Closed taylorcate closed 5 years ago

taylorcate commented 5 years ago

Statement of Topic:

In this project, I will transform an existing digital edition—of my own creation—into a fully linked, version-controlled, interactive website and digital flipbook which calls upon the various versions of the poem as potential paths for users to follow.

Methodological Questions:

  1. Is Textual Studies work suitable for or, at least, adaptable to a public, developer platform such as GitHub?
  2. Will it be advantageous to markup the versions of the poem in TEI-XML? Will there be enough time to transform that markup into something that invites users into the site?
  3. Is Book Creator the appropriate platform to construct the digital flipbook?
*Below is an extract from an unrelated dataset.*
First-principles data

According to DFT (r2SCAN), orthorhombic W22N23 (Cmmm) has an incompressibility of 360 GPa. At the DFT (r2SCAN) level, orthorhombic strontium lanthanum aluminate (Cmcm) shows a r2SCAN-calculated ε_inf of 4.03. Experiment gives SrLaAlO4 (tetragonal, I4/mmm) an electronic permittivity of 4.2 (along a, infrared reflectance). According to DFT (r2SCAN), triclinic GaO2H2F (P-1) has a conduction-band density of states effective mass of 0.42 m_0, a valence-band DOS effective mass of 12.66 m_0, a smallest vertical gap to the next band up among states near the conduction band edge of 4.22 eV, a minimum directional electron effective mass of 0.41 m_0, an electron effective mass in the heaviest direction of 0.44 m_0 and a magnitude of the exchange splitting of the conduction band edge of 0.00 eV. According to r2SCAN+rVV10, Na2Sr3NdCuZn4Si5 (R3m) has a formation energy from the elements of -0.43 eV atom⁻¹. At the DFT (r2SCAN) level, kappa-phase NiMo4Hf9 shows a shear modulus μ of 54 GPa and an E of 144 GPa. At the r2SCAN+rVV10 level, the (100) tetragonal Al9InMg5Te20 surface (I-4) shows a surface formation energy of 0.55 J/m^2. According to band alignment (HSE06, as a correction to r2SCAN+rVV10), the (100) monoclinic Nb4Tl2O11 surface (C2/c) has a HSE06 driving force for photocatalytic H₂ evolution at pH 7 of 1.86 eV, a HSE06 driving force for water oxidation at pH 7 of 0.05 eV and a HSE06 limiting driving force for water splitting at pH 7 on the most stable surface of 0.05 eV. According to DFT (r2SCAN), NaCa3GeSe3 (P-42m) has an incompressibility of 40 GPa.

See project four, Animate Poem for notes and links regarding Book Creator.
  4. Will a simple GitHub Pages site be enticing enough for users to want to visit?
  5. If I am not permitted to use the manuscript images of the poem, will a variorum edition that doesn't have facsimile images of the manuscripts be appealing to anyone?

Interpretive Questions:

  1. Is a digital edition of Wordsworth's poetry useful or desirable in today's academic and political climate?
  2. Can a poem about one boy's experience be universally transferable?
  3. Is a flipbook too childish? And, if so, is the complexity of studying versions too much for an application that only attracts young users?
  4. Every edition has an argument, so what's mine? Universally: we all exist in many versions, and only in reflection do we see how those versions make up the people we are today. Pragmatically: we learn and retain information better when we feel as though we have some part in its creation or its ordering.
  5. Is calling it a "Digital Variorum" already overly presumptuous of audience and, therefore, pushing potential non-academic users away?
taylorcate commented 5 years ago

Landscape Scan:

Investigated Website, For Better For Verse

Answers to Questions:

  1. This project is a tool and database of selected texts. The site is interactive and pedagogical in its construction but has an integrated database from which the tool pulls.
  2. The project was authored by Herbert Tucker, professor of English at the University of Virginia, and sponsored by the UV Department of English and Scholar's Lab.
  3. The background and timing of the project are not described in the documentation—at least not on the project's website.
  4. The project's mission is to help users learn to scan verse. The tool could be very helpful for students of English trying to memorize the meter of various poems as it functions a bit like a study tool. I feel, functionally, the tool succeeds; however, there are design elements that interrupt the ease of learning.
  5. The level of transparency in this project is very low. There is a great deal written about the tool, how to use it, and the importance of scansion, but almost nothing about the creators, timeline, trials, or development.
  6. The project seems finished, however, I think a second iteration or resuscitation of design may benefit it.
  7. The website was built using bootstrap and the tool embedded therein. I think the documentation is severely under-linked and that not much time was spent utilizing the dynamism of the digital environment.
  8. The user community would probably be majority graduate students and professors, however, I could see a professor assigning this to undergraduates as well.
  9. Can you find the project cited? The University of Victoria includes the project in their Pedagogy Toolkit.
  10. The argument I see this project defending is: the mechanics of verse are complex and we should demystify them with the tools we have before interest in it is gone forever.
  11. There are no social media handles present on the site. The only promotion is for the UV Department of English and Scholar's Lab. My guess is Herbert Tucker is promoting the project through his personal scholarship.
  12. The site is a bit convoluted. The tool is front and center on the splash page and it is not clear how you proceed to use it. The instructions are stashed away on a static webpage two tabs away from the tool itself and they're combined with general information about the importance of scanning. The tool itself is difficult to see because the contrasts aren't great enough to distinguish syllables in the words and the icons are small and seemingly arbitrary.
  13. I think what's at stake is people's interest in scansion as an appreciative art. There are shortcomings, but this tool could really be useful for those studying meter. I think if some effort was made to improve the design of the site and incorporate some sort of project social media presence, they would find a great deal more success drawing unidentified or unanticipated users in.